When some Connecticut couples get a divorce, one person might be able to draw Social Security retirement payments on the ex-spouse's earnings record. However, this is only possible if the two were married for at least 10 years.
It is also necessary for there to have been a disparity in income. Social Security payments are calculated using the highest-earning 35 years of a person's working life. The monthly average is a person's monthly payments. Spousal benefits are calculated by subtracting this amount from half of the spouse's monthly payment. If this is a negative number, the person is not eligible for payments on the spouse's earnings.
Both spouses must be at least 62 in order to start drawing these payments. However, the payments will be reduced until the person waits until reaching the full retirement age of 67 to draw them. In some cases, waiting until 70 will mean higher payments. Several other elements must also be in place. The divorce must have been final at least two years before applying for spousal benefits. A person must remain single to receive spousal benefits although in some cases, if a subsequent marriage has ended, a person might be able to draw benefits on the previous marriage. A person's Social Security retirement payments are not reduced as a result of an ex-spouse receiving these benefits.

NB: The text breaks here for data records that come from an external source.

Measurements on Ge3Mn5 (P63/mcm) find an ordered moment of 3.32 μB (for Mn, roughly, the larger of two Mn sites, at 5 K, by neutron diffraction, on a powder). We ran DFT (LDA) on Ge$_3$Mn$_5$ in Im$\bar{3}$m, #229 and found that its DOS near E$_F$ (about ±0.4 eV) is 1.109 states/eV per atom, its spin polarization around the Fermi energy is -14.94 % and its highest spin magnetic moment among all atomic sites is 2.193 Bohr magnetons. When a neutral vacancy on the vanadium sublattice in Al$_2$HfV in P4/mmm, #123 (32-atom host supercell) is calculated with DFT-PBEsol, the DOS near E$_F$ (about ±0.4 eV) is 0.792 states/eV per atom. We ran DFT-r2SCAN on Si on the Ga site (site 1 of 3) in Ga$_4$Pd$_3$PtSr$_2$ in P$\bar{4}$m2, #115 (sublattice concentration 1/16) and found that its DOS near E$_F$ (about ±0.4 eV) is 0.477 states/eV per atom. When Sn on the In site (next to 12 Cu, 3 Hf and 1 In) in Cu$_8$HfIn$_3$ in Cm, #8 (sublattice concentration 1/9) is calculated with r2SCAN+SOC, the DOS near E$_F$ (about ±0.4 eV) is 0.294 states/eV per atom. We ran BEEF-vdW on Al$_9$Cu$_2$Pt$_4$ in P3m1, #156 and found that its DOS near E$_F$ (about ±0.4 eV) is 0.204 states/eV per atom. When BaO$_8$RuV$_2$ in P$\bar{3}$m1, #164 is calculated with r2SCAN+D3(BJ)-ATM, the DOS near E$_F$ (about ±0.4 eV) is 0.202 states/eV per atom, the spin polarization around the Fermi energy is -97.37 % and the highest spin magnetic moment among all atomic sites is 1.215 Bohr magnetons. We ran DFT-HSE06 on Cr on the Sn site in SnTi$_3$ in Pm$\bar{3}$m, #221 (sublattice concentration 1/8) and found that its DOS near E$_F$ (about ±0.4 eV) is 0.830 states/eV per atom. We ran DFT-PBEsol on LaIr4Ge6 in I-42m and found that its DOS near E$_F$ (about ±0.4 eV) is 0.327 states/eV per atom, its VRH shear modulus G is 66.55 GPa, its Young's modulus (Voigt–Reuss–Hill average) is 175.8 GPa, its elastic tensor component C$_{11}$ is 280.2 GPa, its elastic tensor component C$_{12}$ is 95.19 GPa and its elastic tensor component C$_{13}$ is 102.5 GPa. When a neutral Cu antisite on the Pt site in AlCu$_2$Pt in I$\bar{4}$m2, #119 (32-atom host supercell) is calculated with DFT-r2SCAN, the DOS near E$_F$ (about ±0.4 eV) is 0.333 states/eV per atom. When HfN$_2$Zr in P$\bar{6}$m2, #187 is calculated with DFT (LDA), the DOS near E$_F$ (about ±0.4 eV) is 0.247 states/eV per atom. We ran SOGGA on a neutral Ga vacancy in V3GaN in Cmcm (30-atom cell) and found that its DOS near E$_F$ (about ±0.4 eV) is 0.828 states/eV per atom. We ran rMS-RPBEl on TaWGeSi3 in P4mm and found that its DOS near E$_F$ (about ±0.4 eV) is 0.234 states/eV per atom.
First-principles data

Task: estimate the HSE06 result for K2CdGeS4 [I-42m].
Answer: theoretical direct gap Eg^dir 3.84 eV and theoretical Eg^SOC 3.70 eV

Task: estimate the HSE06 result for Hf2TiO6 [#60].
Answer: theoretical direct gap Eg^dir 5.14 eV

Q: What does HSE06 give for Tl4Mg3F10 [#139]?
A: The theoretical direct gap Eg^dir is 4.65 eV.

Task: estimate the r2SCANh result for molybdenum(III) oxide (Mo2O3) [#167].
Answer: theoretical direct gap Eg^dir 0.19 eV and volumetric mass density 7.45 g/cm^3

Task: estimate the HSE06 result for Sc11Ga20VO48 [F222].
Answer: theoretical direct gap Eg^dir 4.55 eV

Task: estimate the HSE06 result for Cs3Bi2I6Cl3 [P-3m1].
Answer: theoretical direct gap Eg^dir 2.68 eV and theoretical Eg^SOC 1.88 eV
In experiments on Cs3Bi2I6Cl3 (P-3m1), the optical gap is 2.07 eV and the band gap is 2.07 eV.

Q: What does HSE06 give for LiAgTiF6 [P-31c]?
A: The theoretical direct gap Eg^dir is 4.19 eV.

Q: What does HSE06 give for Cd2Ga2O5 [#61]?
A: The theoretical direct gap Eg^dir is 2.35 eV.

Task: estimate the HSE06 result for BaCdAl4O8 [#44].
Answer: theoretical direct gap Eg^dir 5.53 eV, theoretical Eg^SOC 5.09 eV, volumetric mass density 4.46 g/cm^3 and E_hull (compound itself excluded from the hull) 16 meV atom⁻¹

Q: What does HSE06 give for Bi7Ta3O18 [P1]?
A: The theoretical direct gap Eg^dir is 3.92 eV, the theoretical Eg^SOC is 3.39 eV, the volumetric mass density is 9.18 g/cm^3 and the E_hull (compound itself excluded from the hull) is 4 meV atom⁻¹.
Experiment gives Bi7Ta3O18 (phase not stated) a density of 9.395 g/cm³ (from XRD lattice parameters).

Task: estimate the HSE06 result for AsS2 [#12].
Answer: theoretical direct gap Eg^dir 1.83 eV

Q: What does HSE06 give for Fe2WO6 [#136]?
A: The theoretical direct gap Eg^dir is 3.28 eV and the theoretical Eg^SOC is 3.20 eV.

Task: estimate the HSE06 result for MgHfF6 [Fm-3m].
Answer: theoretical direct gap Eg^dir 9.73 eV

Q: What does HSE06 give for Ca3VN3 [Cmcm]?
A: The theoretical direct gap Eg^dir is 1.88 eV.

Q: What does HSE06 give for CuCdAlTe3 [#8]?
A: The theoretical direct gap Eg^dir is 1.52 eV.

Task: estimate the vdW-DF-cx result for 1T-hafnium diselenide [#164].
Answer: theoretical direct gap Eg^dir 1.34 eV
In the lab, it shows a smallest direct gap of 2.02 eV (1T, reflectivity).

Q: What does HSE06+D3 give for zinc tin nitride (ZnSnN2) [#156]?
A: The theoretical direct gap Eg^dir is 2.29 eV, the theoretical Eg^SOC is 1.99 eV, the volumetric mass density is 7.47 g/cm^3 and the E_hull (compound itself excluded from the hull) is 110 meV atom⁻¹.

Task: estimate the HSE06 result for SrCa4O5 [#12].
Answer: theoretical direct gap Eg^dir 5.48 eV

Q: What does HSE06 give for CdC4N2H14Cl4 [#14]?
A: The theoretical direct gap Eg^dir is 4.85 eV and the theoretical Eg^SOC is 4.84 eV.

Q: What does HSE06 give for Mg3BiSb [#156]?
A: The theoretical direct gap Eg^dir is 1.03 eV.

Task: estimate the HSE06 result for SrCu2GeSe4 [#40].
Answer: theoretical direct gap Eg^dir 1.95 eV, theoretical Eg^SOC 1.81 eV, volumetric mass density 5.18 g/cm^3 and E_hull (compound itself excluded from the hull) -12 meV atom⁻¹
Experimentally, SrCu2GeSe4 (Ama2) has a density of 5.279 g/cm³ (orthorhombic, single crystal, from X-ray cell).

Task: estimate the HSE06 result for NaSbSe2 [R-3m].
Answer: theoretical direct gap Eg^dir 1.38 eV
Experimentally, NaSbSe2 (Fm-3m) has a band gap of 1.3 eV (298 K, approximate).

Q: What does HSE06 give for rynersonite (calcium metatantalate)?
A: The theoretical direct gap Eg^dir is 5.11 eV, the volumetric mass density is 7.38 g/cm^3 and the E_hull (compound itself excluded from the hull) is -25 meV atom⁻¹.

Q: What does HSE06 give for In4GeS4 [#205]?
A: The theoretical direct gap Eg^dir is 2.01 eV, the theoretical Eg^SOC is 1.96 eV, the volumetric mass density is 4.66 g/cm^3 and the E_hull (compound itself excluded from the hull) is -9 meV atom⁻¹.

Simulation summary

compound	system	method	remark	result
gaseous dimethoxydimethylsilane (SiMe2(OMe)2)	C atom (bonded to 3 H and Si; one of 2 alike), isolated molecule	RPBE ΔSCF on r²SCAN+rVV10 geometries	-	C 1s ionization potential (IP, relative to vacuum, aligned to one experimental line) 289.89 eV; C 1s BE shift from C with 4 bonded H neighbors in CH₄ vapor -0.95 eV
β-Si₃N₄(0001) covered with NH₂ (6.0 nm⁻²) and NH (6.0 nm⁻²)	band of the antisymmetric deformation of CH3 bonded to N (12 modes per cell) at the reacting site after the step N-H* + Hf(NMe2)4 → N-Hf(NMe2)3* + HNMe2, slab model with a cell area of 1.5 nm²	r²SCAN+rVV10	such values missed their lab check in r2SCAN+rVV10; the product may have lower forms	harmonic vibrational frequency of the band's lowest mode 1453 cm-1; ω_harm (highest mode of the band) 1502 cm-1; harmonic wavenumber for polarization perpendicular to the surface 1489 cm-1; band position (harmonic, electric vector parallel to the surface) 1475 cm-1
V_O near the a-SiO₂/a-InGaZnO₄ interface, model 2	interface 1, depth 0.5 Å into a-InGaZnO₄, CN(In) = 1, CN(Si) = 1, CN(Zn) = 1	DFT-HSE06	one site in one model; one charge is only metastable; the glass itself may hold the carrier; includes a wider rearrangement of the stack; not converged with the cell's size; a lower structure may be missing; this method missed its lab check; includes rebonding	mass-weighted atomic displacement on charge capture or emission, ΔQ (+2/0) 13.8 amu^½ Å
V-substituted 2H-WS₂ (P63/mmc, 2% of W replaced, N_V = 3.7×10²⁰ cm⁻³)	layered crystal in bulk form, neutral dopant superlattice, r2SCAN+rVV10 cell parameters of the undoped host, SOC excluded	r²SCAN on r²SCAN+rVV10 geometries	the same calculation in HSE06 missed its lab check	rigid-band optical mass of the undoped host at the same hole density 0.712 m_e; unscreened ħω_p (undoped host, rigid bands, same hole concentration) 0.844 eV
surface reaction CCHCHO_ads → CCHCO_ads + H_ads on single-crystal Ru(0001)	-	rev-vdW-DF2	not checked against measurements	ΔrE for separately adsorbed species -0.19 eV
reaction CN* → C* + N* on Si-terminated CoSi₂(111)	-	rev-vdW-DF2	this method missed its lab check; a much lower path may exist	activation barrier relative to the adsorbed reactant 2.29 eV
the gas-phase dissociation ZrCp(NH2)2 → Zr(NH2)2 + Cp	-	B2GP-PLYP-D3(BJ)//ωB97X-D3(BJ)	not checked against measurements; a ground state's spin is unsure	bond dissociation energy D_0 4.79 eV
hydroxylated ZrO₂(-111) in the monoclinic phase, with 4.5 bridging OH/nm²	reaction O-H* + Ru(EtCp)(NC4H4) → O-Ru(NC4H4)* + EtCpH (Ru(EtCp)(NC4H4) = (ethylcyclopentadienyl)(pyrrolyl)ruthenium), 1.33 nm² periodic slab model	r²SCAN+rVV10	-	H–C separation at the saddle point for the bond that forms 1.27 Å; Ru–O separation at the saddle point for the bond that forms 1.97 Å; dTS(O–H) of the bond cleaved in the reaction 1.35 Å; lower bound on the imaginary frequency of the transition state 932 cm-1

Social Security spousal benefits may not be the only protection a lower-earning spouse might be entitled to. There may be a retirement account that a couple splits. Furthermore, a person may receive spousal support for a certain amount of time, such as while that person is training for a new job. People may suffer a drop in their standard of living after a divorce, so it can be important for people to protect themselves during property division negotiations. Having the advice and counsel of an attorney might be advisable during the process.